Computational Mathematics and Scientific Computing Seminar

A Nasty Cone with Nice Properties - New Issues in Copositive Optimization

Speaker: Immanuel Bomze, University of Vienna

Location: Warren Weaver Hall 1302

Date: Sept. 13, 2013, 10 a.m.

Synopsis:

A symmetric matrix is called copositive, if it generates a quadratic form taking no negative values over the positive orthant. Contrasting to positive-semidefiniteness, checking copositivity is NP-hard. In a copositive optimization problem, we have to minimize a linear function of a symmetric matrix over the copositive cone subject to linear constraints. This convex program has no non-global local solutions. On the other hand, there are several hard non-convex programs which can be formulated as copositive programs, among them mixed-binary QPs or Standard QPs.
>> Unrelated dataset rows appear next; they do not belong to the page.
Computed values

Compound	Space group	Method	Calculated VBM–CBM gap [eV]	measured
Li3Bi	P63/mmc	vdW-DF-C09	0.42	Li3Bi (Fm-3m): band gap = 0.7 eV (thermal gap)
In-Ga-Zn oxide (amorphous, 4:1:1 metal atomic ratio), O atom (neighbours In at 2.17 Å (which has 6 O), In at 2.20 Å (6 O), In at 2.22 Å (5 O), In at 2.35 Å (6 O); 3.88 Å from the defect) at an O vacancy holding one H (charge +1; as H on metal; the missing O was bonded to 4 In; nearest metals In at 2.0 Å, In at 2.1 Å, In at 2.2 Å, In at 2.8 Å and In at 3.7 Å) by DFT-r2SCAN (remark: such values missed their lab check; a learned potential made the glass) -> ¹⁷O NMR quadrupolar coupling parameter C_Q 1.93 MHz, η (EFG) 0.26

* cristobalite-type BAsO4 (I-4), at 10 GPa: DFT-LDA m_h* (harmonic average over directions) 2.524 m₀
* MoGe (#187): DFT (PBEsol) electron-phonon resistivity at 300 K 14 μΩ·cm
* bcc Ta: DFT (PBEsol) bulk modulus B 211 GPa [experimental value: bulk modulus 200 GPa]
* Ti₂Mo₂CN (#119): MACE-MPA-0 (machine-learned potential) G_H 84.40 GPa, Young's modulus (Voigt–Reuss–Hill average) 215.8 GPa, single-crystal elastic constant C11 417.9 GPa, single-crystal elastic constant C12 157.5 GPa, single-crystal elastic constant C13 107.7 GPa, single-crystal elastic constant C33 137.6 GPa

According to PET-OMAD-S (machine-learned potential), TiVGe2 in Pmm2 has a volume of 14.7 Å³ per atom.

According to DFT-PBEsol, TaMoSi in Pnma has a volume of 15.1 Å³ per atom.

According to DFT-r2SCAN, Au$_{3}$Pd$_{4}$V in Fmmm ((001)-plane biaxial strain: -3%) has a volume of 15.5 Å³ per atom.

According to rev-vdW-DF2, mercuric sulfide in P3$_{1}$21 has a volume of 21.3 Å³ per atom. Experiment gives it a volume of 23.55 Å³/atom (diffraction).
Calculations on IrNiFe₆ [Cmmm, no. 65] with r2SCAN yield a volume of 12 Å³ per atom.

Calculations on CoLa₃Ge₂ [Pnma, no. 62] with r2SCAN yield a volume of 26 Å³ per atom.

Calculations on Be₂CdK₂S₄ [C2/m, no. 12] with r2SCAN yield a volume of 21 Å³ per atom.

Calculations on LiCe3Pa3S8 [R-3m] with r2SCAN yield a volume of 24 Å³ per atom.

With r2SCAN+rVV10, we obtain for Cs₃SbS₃ [P2₁3, no. 198] a volume of 38 Å³ per atom.

Calculations on FrMnFeF6 [Imma] with r2SCAN+U yield a volume of 17 Å³ per atom.

With r2SCAN, we obtain for Rb4MgPu3O12 [Im-3m] a volume of 15 Å³ per atom.

Calculations on Al₃RhScY₂Si₂ [Amm2, no. 38] with r2SCAN yield a volume of 19 Å³ per atom.

With r2SCAN, we obtain for AgPt₂Mg₆ [P3̄m1, no. 164] a volume of 18 Å³ per atom.

With r2SCAN+U, we obtain for InNiLiF₆ [P4₂nm, no. 102] a volume of 12 Å³ per atom.

Calculations on AlGa₂La₂ [P4/mbm, no. 127] with r2SCAN yield a volume of 25 Å³ per atom.

With r2SCAN+rVV10, we obtain for C32H34N4O6 [P-1] a volume of 9 Å³ per atom.

Calculations on Na₂FrAsS₄ [I4̄2m, no. 121] with r2SCAN+rVV10 yield a volume of 28 Å³ per atom.

With r2SCAN+rVV10, we obtain for LiSiH₆I [P1, no. 1] a volume of 16 Å³ per atom.

With r2SCAN, we obtain for Li₅Na₃Br₈ [R3̄m, no. 166] a volume of 23 Å³ per atom.

Calculations on Tl2PdI2Cl4 [C2/m] with r2SCAN+rVV10 yield a volume of 30 Å³ per atom.

Calculations on Ce₂HS₂F [P6̄m2, no. 187] with r2SCAN yield a volume of 18 Å³ per atom.

With r2SCAN, we obtain for calcium indium sulfide (CaIn₂S₄) [Cmcm, no. 63] a volume of 22 Å³ per atom. Experimentally, CaIn2S4 (Fd-3m) has a volume of 22.33 Å³/atom (diffraction).

With r2SCAN, we obtain for GaRh₅Ti₆ [Immm, no. 71] a volume of 15 Å³ per atom.

With r2SCAN+rVV10, we obtain for Cu₂LaSr [R3m, no. 160] a volume of 29 Å³ per atom.

With r2SCAN, we obtain for PtIr₂RuLa₆ [R3, no. 146] a volume of 30 Å³ per atom.

Calculations on Co₅Ti₇Zr [Imm2, no. 44] with r2SCAN yield a volume of 15 Å³ per atom.

Calculations on Au₂La₆C [P2₁/c, no. 14] with r2SCAN yield a volume of 30 Å³ per atom.

With r2SCAN+rVV10, we obtain for Hg(CF₃SO₃)₂·2H₂O [P1̄, no. 2] a volume of 12 Å³ per atom. Experiment gives it a volume of 13.02 Å³/atom (295 K, diffraction).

Simulation summary

Crystal, Space group, Method, Result
Ni3HfSc2, "Cmmm, #65", r2SCAN, "electrons per atom (filled shells, Sc 3d) 1.9; band centre from the Fermi level (filled shells, Sc 3d) -2.20 eV; electrons per atom (filled shells, Hf 5d) 3.2; band centre from the Fermi level (filled shells, Hf 5d) -2.77 eV; electrons per atom (filled shells, Ni 3d) 8.8; band centre from the Fermi level (filled shells, Ni 3d) -2.21 eV"
V2MnAg2BaO8, "P-3, #147", r2SCAN+U, magnetisation 0.30 T
FeTb2C4, "Ibam, #72", r2SCAN, bulk modulus 152 GPa
NiCoLaP2, "I-4m2, #119", r2SCAN, shear modulus 64.5 GPa; Young's modulus 164 GPa; Poisson ratio 0.27; density 6.56 g/cm³; hydrostatic bulk modulus 118 GPa; universal anisotropy index 0.83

Some of these problems (e.g. the Standard QP) admit a PTAS, others are APX-hard. The conic formulation offers a unified view into some key classes of continuous and discrete optimization problems, and applications range from machine learning to several combinatorial problems, but also allows for a treatment of mixed-integer nonlinear problems under uncertainty. This optimization technique shifts complexity from global optimization towards sheer feasibility questions. Approximation hierarchies offer a way to obtain approximate solutions by tractable conic (e.g., semidefinite) optimization techniques.